In one of his instructions to his monks, St. Bernard told them, “Ut studeas amare et amari.” Freely translated, this means, “Have a care not only to love but to be loved as well.”

When I read this, I had an insight as to what this admonition meant for me. I do not presume to say it is what St. Bernard meant.

What it said to me was “Don’t get so caught up in your own spiritual program of trying to love others that you fail to see the ways you make it difficult for them to love you.”

By “ways,” I am not thinking first and foremost of my sins, although certainly these come into play. But what characteristics, personality quirks, preferences, ways of moving, likes and dislikes — in short, what do I do or not do that makes it harder for my sisters and brothers to love me?

I had never asked myself that question before.

St. Paul said that he tried to become all things to all men. Part of loving has to do with being sensitive to the likes and dislikes of others.

Is there some quirk of mine that could be eliminated, some irritating habit?

And can I not bend to the preferences of others? Perhaps the person I am with likes joking, but I don’t particularly care for it. Can I not break down and joke with him once in a while? Or if I’m the one who likes to joke, can I not let up on it sometimes for the sake of someone who does not like it. Examples could, of course, be multiplied.
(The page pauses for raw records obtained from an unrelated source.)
Relaxed point defects in TlInTeO6 (P321)

Each is one defect in a periodic cell, named by the atoms that it adds and removes. Nearby atoms may have rearranged, and its site needn't be the most stable one. Unless it was free, the lattice is the bulk crystal's, which may come from another functional.

Tl in place of one O atom (In9O53Te9Tl10, charge +3), loosely relaxed in r2SCAN+rVV10:
81
Lattice="8.9877 0 -4.9373 -4.4938 7.7836 -4.9373 4.4938 7.7836 4.9373" pbc="T T T"
In 1.945 7.71 -7.533
In 5.734 9.875 -7.521
In 5.854 5.539 -7.209
O 1.388 9.504 -6.465
O 4.436 4.167 -6.331
O 0.356 6.739 -6.258
O 7.555 9.66 -6.342
O 7.513 4.623 -6.226
O 3.228 6.95 -6.053
O 5.919 7.323 -6.104
O 4.389 9.536 -5.929
Tl 5.488 11.921 -5.255
Tl -1.076 7.715 -4.978
Tl 7.868 7.924 -4.987
Tl 2.523 10.544 -4.972
Tl 7.28 2.883 -4.927
Tl 2.799 4.904 -4.918
Te 4.487 7.843 -4.926
Tl 8.121 12.551 -4.639
O -2.948 8.541 -4.062
O 4.389 6.215 -3.922
O 7.874 0.991 -3.768
O 5.901 8.5 -3.828
O 3.157 8.679 -3.839
O 7.442 6.071 -3.677
O 9.008 14.184 -3.667
O 2.989 3.105 -3.635
O 5.712 3.609 -3.589
O 0.267 8.835 -3.606
O 1.167 11.431 -3.629
O 10.085 11.435 -3.599
O 8.999 3.616 -3.482
O -1.382 6.029 -3.461
O 1.396 5.955 -3.501
O 9.261 8.759 -3.52
O 7.453 10.846 -3.513
O 5.938 13.573 -3.466
O 4.379 11.313 -3.434
Te 8.804 5.325 -2.684
Te 4.476 2.526 -2.576
In 1.354 13.345 -2.581
In 1.292 2.247 -2.507
Te -0.04 10.381 -2.532
Te -0.001 5.184 -2.427
In 5.67 5.514 -2.435
In 10.94 7.721 -2.404
In 1.865 7.787 -2.428
Te 8.985 10.312 -2.42
In 5.772 9.952 -2.324
Te 4.506 12.942 -2.319
O 3.135 1.67 -1.505
O 0.017 12.02 -1.533
O 1.207 4.129 -1.358
O 4.468 4.08 -1.414
O 7.536 4.624 -1.414
O 9.22 6.689 -1.402
O 7.626 9.492 -1.355
O 1.335 9.635 -1.41
O 10.426 9.584 -1.416
O 0.271 6.751 -1.318
O 5.694 11.877 -1.261
O 2.968 12.423 -1.327
O -0.209 1.532 -1.199
O 3.225 6.807 -1.149
O 5.905 7.08 -1.071
O 4.262 9.308 -1.078
O 1.406 14.822 -1.116
O 12.136 6.822 -0.899
Te 0.045 0.04 -0.058
Tl 2.812 4.816 -0.057
Te 4.441 7.743 0.007
Tl 7.822 7.746 0.035
Tl 2.769 10.687 0.04
O 4.286 6.186 1.107
O 5.872 8.407 1.093
O 3.118 8.631 1.067
O 9.326 8.762 1.249
O 2.924 3.193 1.408
O 1.395 5.927 1.409
O 7.712 5.989 1.426
O 4.401 11.368 1.434

Tl in place of one O atom (In9O53Te9Tl10, charge +5), loosely relaxed in r2SCAN+rVV10:
81
Lattice="8.9877 0 -4.9373 -4.4938 7.7836 -4.9373 4.4938 7.7836 4.9373" pbc="T T T"
In 2.003 7.663 -7.653
In 5.682 9.805 -7.464
In 5.849 5.583 -7.267
O 4.445 4.202 -6.375
O 7.513 4.664 -6.254
O 0.407 6.814 -6.264
O 7.525 9.723 -6.332
O 5.887 7.452 -6.223
O 3.196 7.082 -6.031
O 4.398 9.699 -5.797
Tl 7.297 2.88 -5.01
Tl -1.067 7.77 -4.958
Tl 7.883 8.008 -5.033
Tl 4.461 12.396 -5.018
Tl 2.874 4.948 -4.898
Te 4.521 7.904 -4.945
Tl 2.172 10.165 -4.865
Tl 7.906 12.561 -4.646
O -2.945 8.567 -4.076
O 4.463 6.223 -4.015
O 7.915 1.037 -3.781
O 7.416 6.117 -3.806
O 5.945 8.446 -3.813
O 2.996 3.098 -3.676
O 5.713 3.628 -3.68
O 3.226 8.651 -3.732
O 8.927 14.184 -3.68
O 9.174 3.611 -3.636
O 0.335 8.927 -3.633
O 10.075 11.446 -3.639
O 1.214 11.467 -3.557
O 1.412 5.988 -3.511
O -1.365 6.077 -3.484
O 9.248 8.719 -3.482
O 7.454 10.822 -3.549
O 5.914 13.5 -3.483
O 3.285 13.726 -3.504
O 4.359 11.305 -3.249
Te 8.863 5.333 -3.005
Te 4.501 2.53 -2.662
In 1.358 13.379 -2.552
In 1.306 2.269 -2.508
Te 0.009 5.207 -2.456
In 5.674 5.538 -2.488
Te 9.01 10.339 -2.454
Te -0.062 10.446 -2.482
In 10.991 7.732 -2.437
In 1.877 7.777 -2.351
In 5.817 9.955 -2.363
Te 4.539 12.944 -2.128
O 5.947 1.69 -1.714
O 7.611 4.506 -1.731
O 3.191 1.667 -1.554
O 10.44 9.576 -1.451
O -0.031 12.084 -1.496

We all have an image of ourselves, a conscious identity which we carry around in us all the time and according to which we relate and act. This is the self we present to others. And if they find this difficult to relate to, well, that’s their cross! Everybody has a cross, after all.

But is the image I am projecting really my true identity?

I think we cling to many superficial concepts of who we are, superficial characteristics of our “identity” which make it more difficult for others to love us. We can and should break out of these self-imposed confines.

Our efforts to live the Gospel will keep forcing us out of our narrow conceptions of who we are.

Is this just wishy-washy love? After all, St. Francis of Assisi prayed “not so much to be loved as to love.”

But the attitude I am speaking about here is not self-centered. It is not a weak, compromising, unprincipled adaptation to everyone out of a need to be loved. It is not co-dependency. It is really other-centered.

It is a strong kind of love, secure enough in the love of God that it doesn’t need to hold on, for dear life, to a superficial identity.

What I’m talking about is a flexibility, born of a gospel love which enables us to bend in our relationships for the sake of the other person.

Is this taking away the cross? Don’t worry! If we are sincerely trying to follow Christ, crosses there will be. But some of the painful aspects of our relationships could be eliminated. For some are due to an unwillingness, conscious or unconscious, to let go of some of our superficial personal characteristics.

Is there anything I can change, or let go of, to make it easier to be with me? Is there anything I can do to make myself easier to love?